The issue somehow came up again. What to do to reduce the social gap in Israel using technology or maybe how to avoid increasing the gap because of the technology.

Fact is that people with less income will be less likely to be able to afford Internet connection or a computer or even good education.

Children coming from such background have less chances to attend higher education, to get better job and unless they are lucky or exceptionnaly talented they are doomed to be left behind. Again.

So let's look at our small niche in improving their situation.

Financing computers and Internet connection might be a good idea though most of the computer software is still in English and the Hebrew content on the web is relatively limited.

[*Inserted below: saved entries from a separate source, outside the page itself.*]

Computed values

When CH2CHI adsorbed on Cu(111) is calculated with detailed balance with unit sticking on r2SCAN+rVV10//rev-vdW-DF2 (remark: the same calculation in rev-vdW-DF2 missed its lab check on binding energies), the log10 of the desorption rate constant in s⁻¹ (200 °C) is 8.2, the log10 of the desorption rate constant in s⁻¹ (300 °C) is 9.5 and the log10 of the desorption rate constant in s⁻¹ (400 °C) is 10.4.
We ran detailed balance with unit sticking on r2SCAN+rVV10//rev-vdW-DF2 on AlH₂(CH₂CHCH₂)(ads) on NiAl(110) with Al/Ni termination (remark: the same calculation in rev-vdW-DF2 missed its lab check on binding energies) and found that its log10 of the desorption rate constant in s⁻¹ (200 °C) is -7.6, its log10 of the desorption rate constant in s⁻¹ (300 °C) is -3.2 and its log10 of the desorption rate constant in s⁻¹ (400 °C) is -0.2.
When Ru(101̄1) with adsorbed HCOOH is calculated with detailed balance with unit sticking on optB88-vdW//rev-vdW-DF2 (remark: the same calculation in rev-vdW-DF2 missed its lab check on binding energies), the log10 of the desorption rate constant in s⁻¹ (200 °C) is 7.0, the log10 of the desorption rate constant in s⁻¹ (300 °C) is 8.9 and the log10 of the desorption rate constant in s⁻¹ (400 °C) is 10.2.
We ran detailed balance with unit sticking on optB88-vdW//rev-vdW-DF2 on HCHO adsorbed on Mo(321) (remark: the same calculation in rev-vdW-DF2 missed its lab check on binding energies) and found that its log10 of the desorption rate constant in s⁻¹ (200 °C) is -8.5, its log10 of the desorption rate constant in s⁻¹ (300 °C) is -4.0 and its log10 of the desorption rate constant in s⁻¹ (400 °C) is -0.9.
When Co(0001) with adsorbed CH₃CCH is calculated with detailed balance with unit sticking on r2SCAN+rVV10//rev-vdW-DF2 (remark: the same calculation in rev-vdW-DF2 missed its lab check on binding energies), the log10 of the desorption rate constant in s⁻¹ (200 °C) is -14.1, the log10 of the desorption rate constant in s⁻¹ (300 °C) is -8.6 and the log10 of the desorption rate constant in s⁻¹ (400 °C) is -4.8.
When AlHCl₂ on Al-terminated γ-TiAl(110) is calculated with detailed balance with unit sticking on RPBE//rev-vdW-DF2 (remark: the same calculation in rev-vdW-DF2 missed its lab check on binding energies), the log10 of the desorption rate constant in s⁻¹ (200 °C) is 3.6, the log10 of the desorption rate constant in s⁻¹ (300 °C) is 5.9 and the log10 of the desorption rate constant in s⁻¹ (400 °C) is 7.5.
When CH4 adsorbed on Co/Si-terminated CoSi2(110) is calculated with detailed balance with unit sticking on optB88-vdW//rev-vdW-DF2 (remark: the same calculation in rev-vdW-DF2 missed its lab check on binding energies), the log10 of the desorption rate constant in s⁻¹ (200 °C) is 10.8, the log10 of the desorption rate constant in s⁻¹ (300 °C) is 11.0 and the log10 of the desorption rate constant in s⁻¹ (400 °C) is 11.1.
We ran detailed balance with unit sticking on rev-vdW-DF2 on Rh(111) with adsorbed PH₃ (remark: this method missed its lab check on binding energies) and found that its log10 of the desorption rate constant in s⁻¹ (200 °C) is -1.8, its log10 of the desorption rate constant in s⁻¹ (300 °C) is 1.1 and its log10 of the desorption rate constant in s⁻¹ (400 °C) is 3.2.
We ran detailed balance with unit sticking on RPBE//rev-vdW-DF2 on IrF₅ adsorbate on IrSi(011) with Si termination, indexed with axes b < a < c (remark: the same calculation in rev-vdW-DF2 missed its lab check on binding energies; some starts fell apart, so it may be short-lived) and found that its log10 of the desorption rate constant in s⁻¹ (200 °C) is -27.7, its log10 of the desorption rate constant in s⁻¹ (300 °C) is -19.7 and its log10 of the desorption rate constant in s⁻¹ (400 °C) is -14.1.
We ran detailed balance with unit sticking on r2SCAN+rVV10//rev-vdW-DF2 on atomic Cl adsorbed on Al-terminated θ-CuAl2(001) (remark: the same calculation in rev-vdW-DF2 missed its lab check on binding energies) and found that its log10 of the desorption rate constant in s⁻¹ (200 °C) is -27.4, its log10 of the desorption rate constant in s⁻¹ (300 °C) is -20.2 and its log10 of the desorption rate constant in s⁻¹ (400 °C) is -15.2.
When Ir(111) with adsorbed O₂ is calculated with detailed balance with unit sticking on optB88-vdW//rev-vdW-DF2 (remark: the same calculation in rev-vdW-DF2 missed its lab check on binding energies), the log10 of the desorption rate constant in s⁻¹ (200 °C) is 0.2, the log10 of the desorption rate constant in s⁻¹ (300 °C) is 3.0 and the log10 of the desorption rate constant in s⁻¹ (400 °C) is 5.0.
We ran detailed balance with unit sticking on r2SCAN+rVV10//rev-vdW-DF2 on CH2CCCCH2 adsorbed on Ru/Si-terminated CsCl-type RuSi(110) (remark: the same calculation in rev-vdW-DF2 missed its lab check on binding energies) and found that its log10 of the desorption rate constant in s⁻¹ (200 °C) is -9.6, its log10 of the desorption rate constant in s⁻¹ (300 °C) is -4.6 and its log10 of the desorption rate constant in s⁻¹ (400 °C) is -1.1.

So I guess - if I was the government - I would to such things as

  • Finance translation projects of Gnome and KDE via PERACH or other similar semi-volunteer organizations. That will ensure that future versions of systems using these GUIs will be fully available to people who don't know English on a high level.
    Actually I think the Israeli government should help not only the Hebrew translation but also to get involved Arabic and possibly in Amhari.
    Not only will that help the Arab minority and the immigrants respectively but that will also help bridging some political gaps.
  • Translate Open Source applications
    Finance translation of several Open Source applications including their help system. There are lots of them. I would probably look at the applications installed on Ubuntu and start with some of those.
  • Setup computer rooms in social clubs around the country, especially in areas with limited financial capabilities. These computer rooms should be connected to the Internet as well. Maintenance of such computer rooms could be done via the above mentioned semi-volunteer programs.
  • Training classes.
    In parallel I would setup classes to show people how to use computers in general and Linux in particular. The computer rooms mentioned above would work. People would learn basic skills in using a computer, accessing web sites (e.g. Wikipedia, news sites, e-mail. How to search for information. How to find jobs, how to contact government offices. How can they learn new stuff on the Internet.

None of these are especially bright or new ideas. They just need a decision to be made by the government officials and some financing. I am sure many university students will be glad to get a grant for some of this work.